11 27 Estimating Application Performance by Running an Application

LANSA Application Design

11.27 Estimating Application Performance by Running an Application

A common problem when developing applications for the IBM i is trying to estimate how they will actually execute on a "busy" or "loaded" production system.

If you test a function and "guess" that it seems to run okay, then you run the following risks:

  • You may have run it many times before you do the test. This may mean that parts of the program or the other objects it accesses are still resident in the computer's main memory, thus reducing the time it takes for the program to be accessed.

    For example, take the following simple program which does no initial processing, just puts up a screen panel:

      REQUEST FIELDS(#PRODNO)

 

     You may test this program and find that the panel appears in 1 second on average. However, you may find that if you sign onto the computer at the start of the day and then attempt to access the program initially it takes 4 seconds.

     If you then repeatedly access the program from the menu, you find the access time gets less and less. The faster you access the program and return to the menu and (re)access the program the lower the access time seems to get. In fact you might find that the access time drops down to an average of 1/4 a second or less.

     You might also notice that if you stop accessing the program for 5 minutes, and have a coffee break, your next initial access climbs back to 3 seconds or so.

     How can this be, when you know that the program is doing exactly the same amount of work every time it is accessed (assuming that it is not an *HEAVYUSAGE program) ?

     The reason is simple. When you access and re-access the program very quickly, the program and the objects that it accesses tend to remain in the computer's memory. However, if it is the very first access they are not in memory. Likewise, if you take a long break between interactions, it is likely that the objects are "rolled out" of memory back onto disk. If you wish to re-access them, they must be "rolled in" to memory again, causing you to wait while this is done.

     This phenomena is not new, and applies to many "virtual memory" operating systems such as the IBM i, but you should be aware of its existence when you are testing your applications.

     The faster you work, the quicker the system will respond. The slower you work, the slower the system will respond. This effect is very pronounced in systems that have very long "think times" such as complex database inquiries, and least pronounced in system that have very short "think times" such as high speed data entry systems.

     You should allow for this in any testing. If your system has a long "think time", you should emulate this in testing, or you may be using the operating system in a way that does not truly reflect the way that users of your system will.

  • You may be on a totally different type of machine or using a very different type of environment. If you do your test on an IBM i 270 at 9.00pm at night, when everybody else has gone home, and the actual target machine is a very busy 170, then the results you obtain will be totally misleading.
  • The system may not be busy enough. When the IBM i begins to become loaded up with work, its performance characteristics change.

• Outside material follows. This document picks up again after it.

Sn Sn O O O O Sn Sn O O O O Sn Sn O O O O Sn Sn O O O O Sn Sn O O O O Sn Sn O O O O Sn Sn O O O O Sn Sn O O O O Sn Sn O O O O Sn Sn O O O O Sn Sn O O O O Sn Sn O O O O Sn Sn O O O Y O O Si Si O O O O O Y Y O O Si Si O O O O O Y Y O O Si Si O O O O O Y Y O O Si Si O O O O O Y Y O O Si Si O O O O O Y Y O O Si Si O O O O O Y Y O O Si Si O O O O O Y Y O O Si Si O O O O O Y Y O O Si Si O O O O O Y Y O O Si Si O O O O O Y", "substrate_atoms": 108, "positions_from_the_learned_potential_A": [[3.2, 6.72, 7.0], [-3.21, 10.08, 8.44], [-4.81, 6.72, 8.16], [-1.6, 8.83, 8.17], [-1.6, 11.32, 8.17], [-3.2, 13.44, 9.61], [-3.21, 10.08, 10.43], [-3.2, 6.72, 11.66], [-1.6, 10.08, 11.75], [-4.81, 5.4, 11.71], [-1.6, 8.03, 11.71], [-3.2, 10.08, 13.0], [-3.2, 6.72, 13.75], [-3.2, 10.08, 15.06], [-1.6, 6.72, 15.06], [-1.6, 8.77, 15.06], [-1.6, 11.39, 15.06], [-3.2, 6.72, 16.37], [-3.2, 10.08, 17.11], [-3.2, 6.72, 18.42], [-1.6, 10.08, 18.42], [-4.81, 5.41, 18.42], [-1.6, 8.03, 18.42], [-3.2, 10.08, 19.73], [-3.2, 6.72, 20.47], [-3.19, 10.08, 21.8], [-1.66, 6.72, 21.82], [-1.6, 8.77, 21.79], [-1.61, 11.39, 21.75], [-3.21, 6.69, 23.16], [-3.13, 10.18, 23.88], [-3.22, 6.82, 25.95], [-1.55, 10.1, 25.38], [-4.95, 5.5, 25.81], [-1.57, 8.05, 25.48], [-3.31, 10.02, 26.42], [-0.0, 6.72, 7.0], [-0.0, 3.36, 8.44], [1.6, 6.72, 8.16], [-4.81, 8.83, 8.17], [1.6, 4.6, 8.17], [0.0, 6.72, 9.61], [-0.0, 3.36, 10.43], [-3.2, 13.44, 11.66], [-4.81, 10.08, 11.75], [1.6, 5.4, 11.71], [-4.81, 8.03, 11.71], [-0.0, 3.36, 13.0], [0.0, 0.0, 13.75], [0.0, 3.36, 15.06], [-4.81, 6.72, 15.06], [-4.81, 8.77, 15.06], [1.6, 4.67, 15.06], [0.0, 0.0, 16.37], [0.0, 3.36, 17.11], [0.0, 0.0, 18.42], [-4.81, 10.08, 18.42], [1.6, 5.41, 18.42], [-4.81, 8.03, 18.42], [0.0, 3.36, 19.73], [0.0, 0.0, 20.47], [0.01, 3.35, 21.72], [-4.75, 6.72, 21.8], [-4.79, 8.78, 21.81], [1.61, 4.67, 21.79], [-6.4, 6.72, 23.06], [0.03, 3.35, 23.74], [0.0, 0.05, 25.03], [1.6, 3.39, 25.1], [1.62, 5.5, 25.24], [-4.81, 8.0, 25.35], [-0.04, 3.54, 26.23], [-3.21, 6.72, 7.0], [-0.0, 10.08, 8.44], [-1.6, 6.72, 8.16], [-1.6, 2.11, 8.17], [-1.6, 4.6, 8.17], [-3.2, 6.72, 9.61], [-0.0, 10.08, 10.43], [-0.0, 6.72, 11.66], [-1.6, 3.36, 11.75], [-1.6, 5.4, 11.71], [1.6, 8.03, 11.71], [-3.2, 3.36, 13.0], [-0.0, 6.72, 13.75], [-0.0, 10.08, 15.06], [1.6, 6.72, 15.06], [-1.6, 2.05, 15.06], [-1.6, 4.67, 15.06], [-0.0, 6.72, 16.37], [-0.0, 10.08, 17.11], [-0.0, 6.72, 18.42], [-1.6, 3.36, 18.42], [-1.6, 5.41, 18.42], [1.6, 8.03, 18.42], [-0.0, 10.08, 19.73], [-0.0, 6.72, 20.47], [-0.02, 10.09, 21.76], [1.6, 6.72, 21.72], [-1.62, 2.05, 21.83], [-1.6, 4.65, 21.81], [-0.01, 6.7, 23.09], [-0.09, 10.11, 23.84], [-0.0, 6.78, 25.07], [-1.61, 3.4, 24.97], [-1.56, 5.56, 25.62], [1.6, 8.04, 25.2], [-2.99, 3.52, 26.42], [-3.06, 11.42, 49.0], [-1.46, 9.88, 48.94], [-3.06, 6.24, 48.94], [-3.88, 6.62, 47.6], [-0.64, 9.5, 47.6], [0.14, 8.06, 47.61], [-5.13, 5.56, 47.44], [-2.59, 3.84, 47.44], [-2.94, 6.51, 46.24], [-1.58, 9.61, 46.24], [-3.06, 11.42, 45.73], [-2.26, 8.06, 44.79], [-5.58, 6.29, 44.35], [-2.14, 3.11, 44.35], [-3.09, 3.25, 43.03], [-4.63, 6.15, 43.03], [-3.86, 4.7, 43.03], [-1.07, 8.86, 43.03], [-3.44, 7.26, 43.03], [-2.15, 3.12, 41.7], [-5.57, 6.28, 41.7], [-2.26, 8.06, 41.31], [-3.06, 11.42, 40.28], [-1.57, 9.64, 39.89], [-2.95, 6.48, 39.89], [-3.89, 6.61, 38.56], [-0.63, 9.51, 38.56], [0.15, 8.06, 38.56], [-5.08, 5.5, 38.56], [-2.64, 3.9, 38.56], [-2.95, 6.48, 37.23], [-1.57, 9.64, 37.23], [-3.06, 11.42, 36.84], [-2.26, 8.06, 35.82], [-5.57, 6.28, 35.42], [-2.15, 3.12, 35.42], [-3.09, 3.25, 34.09], [-4.63, 6.15, 34.09], [-3.86, 4.7, 34.09], [-1.07, 8.86, 34.09], [-3.44, 7.26, 34.09], [-2.13, 3.13, 32.78], [-5.56, 6.31, 32.78], [-2.27, 8.05, 32.3], [-2.97, 11.43, 31.39], [-1.49, 9.66, 31.03], [-2.7, 6.47, 30.73], [-3.79, 6.68, 29.53], [-0.62, 9.48, 29.63], [0.12, 8.02, 29.62], [-5.0, 5.61, 29.65], [-2.57, 3.82, 29.68], [-3.15, 6.56, 27.97], [-1.6, 9.78, 28.4], [-3.05, 11.42, 28.11], [-1.46, 4.7, 49.0], [0.14, 3.16, 48.94], [1.75, 6.24, 48.94], [0.93, 6.62, 47.6], [0.96, 2.78, 47.6], [-4.66, 8.06, 47.61], [-0.33, 5.56, 47.44], [-4.19, 10.56, 47.44], [1.87, 6.51, 46.24], [0.02, 2.89, 46.24], [-1.46, 4.7, 45.73], [-0.66, 1.34, 44.79], [-0.77, 6.29, 44.35], [-3.74, 9.83, 44.35], [-4.69, 9.97, 43.03], [0.18, 6.15, 43.03], [0.95, 4.7, 43.03], [0.53, 2.14, 43.03], [1.36, 7.26, 43.03], [-3.75, 9.84, 41.7], [-0.77, 6.28, 41.7], [-0.66, 1.34, 41.31], [-1.46, 4.7, 40.28], [0.03, 2.92, 39.89], [1.86, 6.48, 39.89], [0.92, 6.61, 38.56], [0.98, 2.79, 38.56], [-4.66, 8.06, 38.56], [-0.27, 5.5, 38.56], [-4.24, 10.62, 38.56], [1.86, 6.48, 37.23], [0.03, 2.92, 37.23], [-1.46, 4.7, 36.84], [-0.66, 1.34, 35.82], [-0.77, 6.28, 35.42], [-3.75, 9.84, 35.42], [-4.69, 9.97, 34.09], [0.18, 6.15, 34.09], [0.95, 4.7, 34.09], [0.53, 2.14, 34.09], [1.36, 7.26, 34.09], [-3.7, 9.86, 32.8], [-0.77, 6.3, 32.78], [-0.69, 1.33, 32.34], [-1.36, 4.7, 31.33], [0.2, 2.99, 31.2], [1.9, 6.49, 30.85], [0.95, 6.6, 29.49], [1.07, 2.75, 29.83], [-4.43, 8.12, 29.94], [-0.25, 5.46, 29.54], [-4.2, 10.64, 29.75], [1.79, 6.33, 28.14], [0.06, 2.7, 28.62], [-1.25, 4.25, 28.0]], "relaxed_positions_A": [[3.2, 6.72, 7.0], [-3.21, 10.08, 8.44], [-4.81, 6.72, 8.16], [-1.6, 8.83, 8.17], [-1.6, 11.32, 8.17], [-3.2, 13.44, 9.61], [-3.21, 10.08, 10.43], [-3.2, 6.72, 11.66], [-1.6, 10.08, 11.75], [-4.81, 5.4, 11.71], [-1.6, 8.03, 11.71], [-3.2, 10.08, 13.0], [-3.2, 6.72, 13.75], [-3.2, 10.08, 15.06], [-1.6, 6.72, 15.06], [-1.6, 8.77, 15.06], [-1.6, 11.39, 15.06], [-3.2, 6.72, 16.37], [-3.2, 10.08, 17.11], [-3.2, 6.72, 18.42], [-1.6, 10.08, 18.42], [-4.81, 5.41, 18.42], [-1.6, 8.03, 18.42], [-3.2, 10.08, 19.73], [-3.2, 6.72, 20.47], [-3.17, 10.07, 21.79], [-1.61, 6.7, 21.92], [-1.58, 8.74, 21.77], [-1.59, 11.38, 21.7], [-3.22, 6.68, 23.23], [-3.09, 10.13, 23.81], [-3.18, 6.79, 25.69], [-1.49, 10.04, 25.74], [-4.89, 5.46, 25.69], [-1.49, 8.01, 25.56], [-3.42, 9.95, 26.36], [-0.0, 6.72, 7.0], [-0.0, 3.36, 8.44], [1.6, 6.72, 8.16], [-4.81, 8.83, 8.17], [1.6, 4.6, 8.17], [0.0, 6.72, 9.61], [-0.0, 3.36, 10.43], [-3.2, 13.44, 11.66], [-4.81, 10.08, 11.75], [1.6, 5.4, 11.71], [-4.81, 8.03, 11.71], [0.0, 3.36, 13.0], [0.0, 0.0, 13.75], [0.0, 3.36, 15.06], [-4.81, 6.72, 15.06], [-4.81, 8.77, 15.06], [1.6, 4.67, 15.06], [0.0, 0.0, 16.37], [0.0, 3.36, 17.11], [0.0, 0.0, 18.42], [-4.81, 10.08, 18.42], [1.6, 5.41, 18.42], [-4.81, 8.03, 18.42], [0.0, 3.36, 19.73], [0.0, 0.0, 20.47], [0.01, 3.33, 21.68], [-4.74, 6.7, 21.75], [-4.78, 8.75, 21.76], [1.61, 4.65, 21.77], [-6.37, 6.65, 22.97], [0.06, 3.27, 23.66], [0.1, 0.04, 24.89], [1.66, 3.35, 24.92], [1.83, 5.46, 25.32], [-4.77, 7.99, 25.2], [0.06, 3.64, 26.09], [-3.21, 6.72, 7.0], [-0.0, 10.08, 8.44], [-1.6, 6.72, 8.16], [-1.6, 2.11, 8.17], [-1.6, 4.6, 8.17], [-3.2, 6.72, 9.61], [-0.0, 10.08, 10.43], [-0.0, 6.72, 11.66], [-1.6, 3.36, 11.75], [-1.6, 5.4, 11.71], [1.6, 8.03, 11.71], [-3.2, 3.36, 13.0], [0.0, 6.72, 13.75], [0.0, 10.08, 15.06], [1.6, 6.72, 15.06], [-1.6, 2.05, 15.06], [-1.6, 4.67, 15.06], [0.0, 6.72, 16.37], [0.0, 10.08, 17.11], [0.0, 6.72, 18.42], [-1.6, 3.36, 18.42], [-1.6, 5.41, 18.42], [1.6, 8.03, 18.42], [0.0, 10.08, 19.73], [0.0, 6.72, 20.47], [-0.02, 10.07, 21.81], [1.57, 6.7, 21.75], [-1.62, 2.03, 21.81], [-1.59, 4.64, 21.82], [0.04, 6.66, 23.24], [-0.09, 10.14, 23.88], [0.15, 6.73, 25.42], [-1.56, 3.37, 24.87], [-1.57, 5.51, 25.55], [1.73, 8.02, 25.1], [-2.82, 3.3, 26.43], [-3.41, 11.56, 48.59], [-1.81, 10.02, 48.53], [-3.41, 6.39, 48.53], [-4.23, 6.76, 47.19], [-0.99, 9.65, 47.18], [-0.21, 8.2, 47.2], [-5.49, 5.7, 47.03], [-2.94, 3.98, 47.03], [-3.29, 6.65, 45.83], [-1.93, 9.76, 45.83], [-3.41,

    The transaction throughput curves for most IBM i rise slowly until a certain load is reached. At this point the curve rises almost vertically, so that almost no more work is being done, but the response times degrade very rapidly.

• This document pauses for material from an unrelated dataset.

[digermane]", "note": "On bare Si: Scissions were searched for within a row of dimers. One across the trough between two rows is given only if a pose fell that way, and its top might be lower, as one molecule's was by 0.25 eV.", "r²SCAN+rVV10": -0.24, "rev-vdW-DF2": -0.26, "optB88-vdW": -0.19, "HSE06-D3(BJ)": -0.31}, {"member": "PCl₃ [phosphorus trichloride]", "r²SCAN+rVV10": -0.56, "rev-vdW-DF2": -0.42, "optB88-vdW": -0.31, "HSE06-D3(BJ)": -0.64}, {"member": "PH₂(tBu) [(tert-butyl)phosphine]", "note": "On bare Si: Scissions were searched for within a row of dimers. One across the trough between two rows is given only if a pose fell that way, and its top might be lower, as one molecule's was by 0.25 eV.", "r²SCAN+rVV10": -1.26, "rev-vdW-DF2": -1.13, "optB88-vdW": -1.04, "HSE06-D3(BJ)": -1.36}, {"member": "PH₃ [phosphine]", "note": "On bare Si: Scissions were searched for within a row of dimers. One across the trough between two rows is given only if a pose fell that way, and its top might be lower, as one molecule's was by 0.25 eV.", "r²SCAN+rVV10": -0.95, "rev-vdW-DF2": -0.82, "optB88-vdW": -0.76, "HSE06-D3(BJ)": -1.01}, {"member": "SiCl₄ [silicon tetrachloride]", "note": "On bare Si: Scissions were searched for within a row of dimers. One across the trough between two rows is given only if a pose fell that way, and its top might be lower, as one molecule's was by 0.25 eV.", "r²SCAN+rVV10": 0.03, "rev-vdW-DF2": -0.04, "optB88-vdW": 0.01, "HSE06-D3(BJ)": -0.07}, {"member": "SiHCl₃ [trichlorosilane]", "note": "On bare Si: Scissions were searched for within a row of dimers. One across the trough between two rows is given only if a pose fell that way, and its top might be lower, as one molecule's was by 0.25 eV. On Si₂N₂O: One of the face's protons moved to, or well towards, another atom under the bound molecule. The binding includes that, and no barrier to it was searched for.", "r²SCAN+rVV10": 0.12, "rev-vdW-DF2": 0.02, "optB88-vdW": 0.06, "HSE06-D3(BJ)": 0.06}, {"member": 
the reacting bonds, with all the others held.", "warnings": "The optimiser's points go through the program's interface for dynamics, which can warn of a trajectory's energy whenever the search jumps to an unrelated structure. A real change of electronic state at a given structure shows against its single point, and is then listed as a doubt."}, "known_errors": ["This sort of step hasn't been checked against measurements. In a related check of 14 measured bonds of H, O, Cl and I atoms to metals, r²SCAN+rVV10 overbound by a mean 12% (28% in the four with a halogen), where RPBE erred by 5%.", "In six such steps whose site and path were searched again, from other seeds and harder, the barrier moved by a mean 0.08 eV (14%). It fell by about 0.2 eV in two, both in a layer, though one of those saddles proved to be another motion's. Of 82 that were searched at the two lowest coverages, 12 had barriers over 0.3 eV apart (60% of the mean barrier), though their energies to the gas agreed within that. In one, where they were 1.0 eV apart, the ligand came from different sides, since only one starting arrangement is searched for paths.", "Energies are electronic ones, extrapolated to no smearing, with no zero-point, thermal or entropy terms and no spin–orbit coupling. They hold for this slab and coverage, and the slab's size wasn't varied for this case.", "The adatom stands for one that a step edge, an ion or earlier etching has supplied, and the cost of making it isn't included. Real metals often etch through a thicker reacted layer, or as dimers and trimers, which weren't calculated."], "doubts": ["The leaving molecule has an open shell, for which semilocal DFT without spin–orbit coupling is less sure. That bears only on the energies to the gas."], "reacting_bonds": {"mechanism_searched": "The adatom binds one more Cl, which may also stay bound to the terrace. The path ends at the adsorbed RuCl₂, if that has a minimum, and the desorption is then given only as an energy.", "bonds_to_form": ["Ru65–Cl69"], "bonds_free_to_break_or_stay": ["Ru56–Cl69", "Ru51–Cl69"]}, "outcome": "One saddle was found on the path. The step's largest rise is from the surface before the step to the products apart. The path's end is barely a minimum, and would hardly last. The barrier counts from before a move of 2.6 Å to the path's start, whose own saddle wasn't located. At the path's end the new ligand is on 1 terrace atom.", "values": [{"quantity": "barrier", "definition": "The energy of the saddle less that of the surface before the step. The path itself starts 0.26 eV above the latter, and no barrier between those two was calculated.", "eV": {"r²SCAN+rVV10": 0.51, "rev-vdW-DF2": 0.48, "RPBE": 0.47}, "agreement": "The slab's 2 methods with dispersion span 0.03 eV, or 6% of r²SCAN+rVV10's value.", "zero_point_term_to_add_eV": {"r²SCAN+rVV10": -0.01}}, {"quantity": "reverse barrier", "definition": "The energy of the saddle less that of the path's end.", "eV": {"r²SCAN+rVV10": 0.01, "rev-vdW-DF2": 0.01, "RPBE": 0.01}, "agreement": "The slab's 2 methods with dispersion span 0.00 eV.", "zero_point_term_to_add_eV": {"r²SCAN+rVV10": -0.01}}, {"quantity": "largest rise", "definition": "Each method's own largest rise from one state to a later one, between the reactants and the products, among the states that it calculated. In r²SCAN+rVV10 it's from the surface before the step to the products apart.", "eV": {"r²SCAN+rVV10": 4.82, "rev-vdW-DF2": 5.1, "RPBE": 3.43}, "agreement": "The slab's 2 methods with dispersion span 0.28 eV, or 6% of r²SCAN+rVV10's value.", "zero_point_term_to_add_eV": {"r²SCAN+rVV10": -0.04}}, {"quantity": "reaction energy", "definition": "The energy of the products apart less that of the surface before the step. It's negative where the step releases energy. The surface after is the lowest of 3 relaxed forms.", "eV": {"r²SCAN+rVV10": 4.82, "rev-vdW-DF2": 5.1, "RPBE": 3.43}, "agreement": "The slab's 2 methods with dispersion agree on the sign, and span 0.28 eV, or 6% of r²SCAN+rVV10's value. RPBE, without dispersion, has the same sign as r²SCAN+rVV10.", "zero_point_term_to_add_eV": {"r²SCAN+rVV10": -0.04}}, {"quantity": "reaction energy before anything leaves", "definition": "The energy of the path's end less that of the surface before the step. The path's end may not be the adsorbed product's lowest form.", "eV": {"r²SCAN+rVV10": 0.5, "rev-vdW-DF2": 0.48, "RPBE": 0.45}, "agreement": "The slab's 2 methods with dispersion agree on the sign, and span 0.02 eV, or 4% of r²SCAN+rVV10's value. RPBE, without dispersion, has the same sign as r²SCAN+rVV10.", "zero_point_term_to_add_eV": {"r²SCAN+rVV10": 0.0}}, {"quantity": "desorption energy of what leaves", "definition": "The energy of the products apart less that of the path's end. It includes the surface's relaxation afterwards, and no barrier to it was searched for. The path's end may not be the adsorbed product's lowest form.", "eV": {"r²SCAN+rVV10": 4.32, "rev-vdW-DF2": 4.62, "RPBE": 2.98}, "agreement": "The slab's 2 methods with dispersion agree on the sign, and span 0.30 eV, or 7% of r²SCAN+rVV10's value. RPBE, without dispersion, has the same sign as r²SCAN+rVV10.", "zero_point_term_to_add_eV": {"r²SCAN+rVV10": -0.04}}, {"quantity": "reaction energy to the lowest adsorbed product found", "definition": "The energy of the lowest adsorbed product of a separate search, to which no path was calculated, less that of the surface before the step. In it the adatom is on 4 terrace atoms, and has Cl at 2.30 Å (on 1 terrace atom) and Cl at 2.32 Å (on 1 terrace atom).", "eV": {"r²SCAN+rVV10": -0.2, "rev-vdW-DF2": -0.15, "RPBE": 0.04}, "agreement": "The slab's 2 methods with dispersion agree on the sign, and span 0.05 eV, or 25% of r²SCAN+rVV10's value. RPBE, without dispersion, has the opposite sign to r²SCAN+rVV10."}, {"quantity": "desorption energy from the lowest adsorbed product found", "definition": "The energy of the products apart less that of this adsorbed product. No barrier to it was searched for.", "eV": {"r²SCAN+rVV10": 5.02, "rev-vdW-DF2": 5.25, "RPBE": 3.39}, "agreement": "The slab's 2 methods with dispersion agree on the sign, and span 0.23 eV, or 5% of r²SCAN+rVV10's value. RPBE, without dispersion, has the same sign as r²SCAN+rVV10."}], "rate_constants": {"about": "log₁₀ of rates in s⁻¹ over one saddle at one site, by harmonic transition-state theory. Each takes its method's energies, and r²SCAN+rVV10's quantum vibrations of the atoms that the zero-point terms cover, with those under 50 cm⁻¹ raised to that. The spread is that of the methods with dispersion. It isn't the whole error, since tunnelling, other paths, anharmonic motion and the other atoms' entropy are left out. None is given where a barrier is too low for the theory, or from a molecule that the method binds by under 3kT. They haven't been checked against measurements, and aren't rates of growth or etching.", "tables": [{"of": "From the surface before the step over the saddle. The products lie above this saddle, so the whole step can be far slower.", "rates":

    If you are using a system that is operating near to this "knee of the curve" you will find that a relatively small increase in the machine load will dramatically degrade the response time of all online users and batch jobs.

Hopefully all of these points combined are enough to convince you that attempting to estimate how an application will perform in a production system is not a simple task and it should not be just doing by some simple testing and then concluding that "it seems to run okay".